No, what Goeminne and François are referring to isn't 'politics.'  I'd rather call it culture.
culture (n.) mid-15c., "the tilling of land," from Middle French culture and directly from Latin cultura "a cultivating, agriculture," figuratively "care, culture, an honoring," from past participle stem of colere "tend, guard, cultivate, till". The figurative sense of "cultivation through education" is first attested c.1500. Meaning "the intellectual side of civilization" is from 1805; that of "collective customs and achievements of a people" is from 1867.
Not culture in the childish, reductive sense of 'art and music and food and clothes and songs and poems and books and ...' but culture as cultivation.  Agriculture, horticulture, anthroculture.

The classic British sitcom The Good Life had a better idea of the good life than Goeminne and François' 'politics.'  A husband and wife who grow tired of life in the capitalist economy and attempt to live off of the land in their own back garden – growing vegetables, raising livestock, making clothes, bartering, making do.  Did their attempt to cultivate both their means of subsistence and their love for one another outside of the conventions of their society make them transcend politics?  Not at all.  But their most noble of endeavours – eking a living out of the very skin of the earth in a way that is consistent with care for all around them – is not 'politics' however you look at it.  In the end the outside world irrupts into theirs and dashes their tragically fragile lacework to nothing.  That is what you get for going it alone.  That is what you get for growing against the grain.  That is what you get for your counterculture – for your cultivations that run contrary to the political.

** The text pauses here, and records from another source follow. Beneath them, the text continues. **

## amorphous TeO1.085N0.61
ML-hybrid DFT (HSE06) results
remark: a learned potential made the glass
estimated electronic gap counting tail states: 2.50 eV

## zinc sulfide (001) covered by lutetium diboride
ML-DFT (r2SCAN) results
interfacial energy per unit area (γ_int): 0.00 J m-2

## aluminum nitride (000-1) covered by MgCu2
ML-DFT (r2SCAN) results
interfacial energy per unit area (γ_int): 1.73 J m-2

## Lu2Be4Ge6Pd3Pt3 (space group P4)
ML-DFT (r2SCAN) results
orientation-averaged linear expansion coefficient α(300 K): 10.9 ×10⁻⁶ K⁻¹

## MgCdSn2As4 (space group I-4), Cd and Mg on each other's sites, charge: 0
ML-r²SCAN+rVV10 results
energy cost of swapping two nearby atoms: -0.05 eV

## Zn2Cd3O5 (space group I-4m2), Cd on O's site
ML-hybrid DFT (HSE06) results
remark: further charges may be stable
trap level Et − Ev (0/+1): 1.36 eV

## Rb2Al2As2O7 (space group P-3m1)
ML-DFT (r2SCAN) results
directionally averaged lattice thermal conductivity κl at 300 K for a monoisotopic composition (Peierls–Boltzmann equation, r2SCAN): 2.73 W/mK

## Mn3FeB2 (space group Fmm2), (100) surface
ML-DFT (r2SCAN) results
surface energy: 2.64 J m-2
Surrogate-model predictions for possibly hypothetical materials (not calculations).

Sm(SeO4)(OH) in P21/c / ML-HSE06 / real part of the refractive index: 1.7
NaCa$_6$GdF$_{16}$ in P$\bar{1}$ / ML-r²SCAN / real part of the refractive index: 1.50
TlLuS2 in R-3m / ML-HSE06 / real part of the refractive index: 2.6
CaPb$_4$O$_8$ in P$\bar{1}$ / ML-HSE06 / real part of the refractive index: 2.3
Sr$_2$ZnS$_3$ in Pnma / ML-r2SCAN and r2SCAN+rVV10 / real part of the refractive index: 2.2
RbLa$_3$F$_{10}$ in Fm$\bar{3}$m / ML-HSE06 / real part of the refractive index: 1.52
Rb$_3$HClF in P2$_1$/m / ML-HSE06 / real part of the refractive index: 1.49
Zn2Sn2NP3 in C2 / ML-r2SCAN, of the electrons alone, at long wavelengths / real part of the refractive index: 3.3
LiFeSiO$_4$ in Pc / ML-HSE06 / real part of the refractive index: 1.7
Rb2Ga2Co2GeO8 in P-1 / ML-HSE06 / real part of the refractive index: 1.7
La$_3$Y$_3$Te$_2$Se$_3$S$_4$ in P321 / ML-r²SCAN / real part of the refractive index: 2.7
Sr$_2$GeS$_4$ in P2$_1$ / ML-r2SCANh, of the electrons alone, at long wavelengths / real part of the refractive index: 2.1
Li3TeS3Cl in P41212 / ML-r²SCAN / real part of the refractive index: 2.1
CrSbS in P2$_1$3 / ML-r²SCAN / real part of the refractive index: 4.1
Fe$_5$O$_6$ in C2/m / ML-HSE06 / real part of the refractive index: 2.5
BaYAgS$_3$ in C2/m / ML-HSE06 / real part of the refractive index: 2.4
Sr$_3$BiMnCrO$_8$ in Amm2 / ML-HSE06 / real part of the refractive index: 2.3
Ca2Mg3CdNiS7 in R-3m / ML-r2SCAN and r2SCAN+rVV10 / real part of the refractive index: 2.4
AlCrMo2O8 in P2/c / ML-HSE06 / real part of the refractive index: 2.4
CsTl$_4$GaAl$_4$Ge$_5$O$_{20}$ in P$\bar{4}$ / ML-HSE06, of the electrons alone, at long wavelengths / real part of the refractive index: 1.7
Zr2RuPtSb2 in I-42d / ML-HSE06 / real part of the refractive index: 3.9
LiZrAg$_2$IrS$_5$ in Pc / ML-r²SCAN / real part of the refractive index: 3.1
WAs$_2$Se$_2$ in P3m1 / ML-r2SCAN, of the electrons alone, at long wavelengths / real part of the refractive index: 3.4
ZnPbF$_6$ in R$\bar{3}$ / ML-HSE06 / real part of the refractive index: 1.56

Yes, the good life is all about cultivation, nurturing, the production of the conditions for flourishing (or simply for getting by) – it's about culture.  Culture must pass by way of politics since it is too fragile to persist on its own but politics it is not.  Culture is the good life is ethics; politics is something else.  Politics has no moral compass of its own, no direction of its own – it must be directed.  Perhaps when politics takes culture as its compass – when politics is encompassed by culture and not the other way around – the outcomes are the best for everyone but to speak of politics as though it were culture misses the whole horrid underbelly – the underbelly that is shamelessly exposed more often than not.  Worse, it deprives politics of all the powers that could splint, ballast and mineralise culture – that could make it enduring, that could put bones beneath its aching, beautiful flesh.

"Politics have no relation to morals," wrote Machiavelli.  He should have written 'no necessary relation' – but aside from that he was right.  "When I hear the word culture, I reach for my gun" – when culture is encompassed by politics this is the result.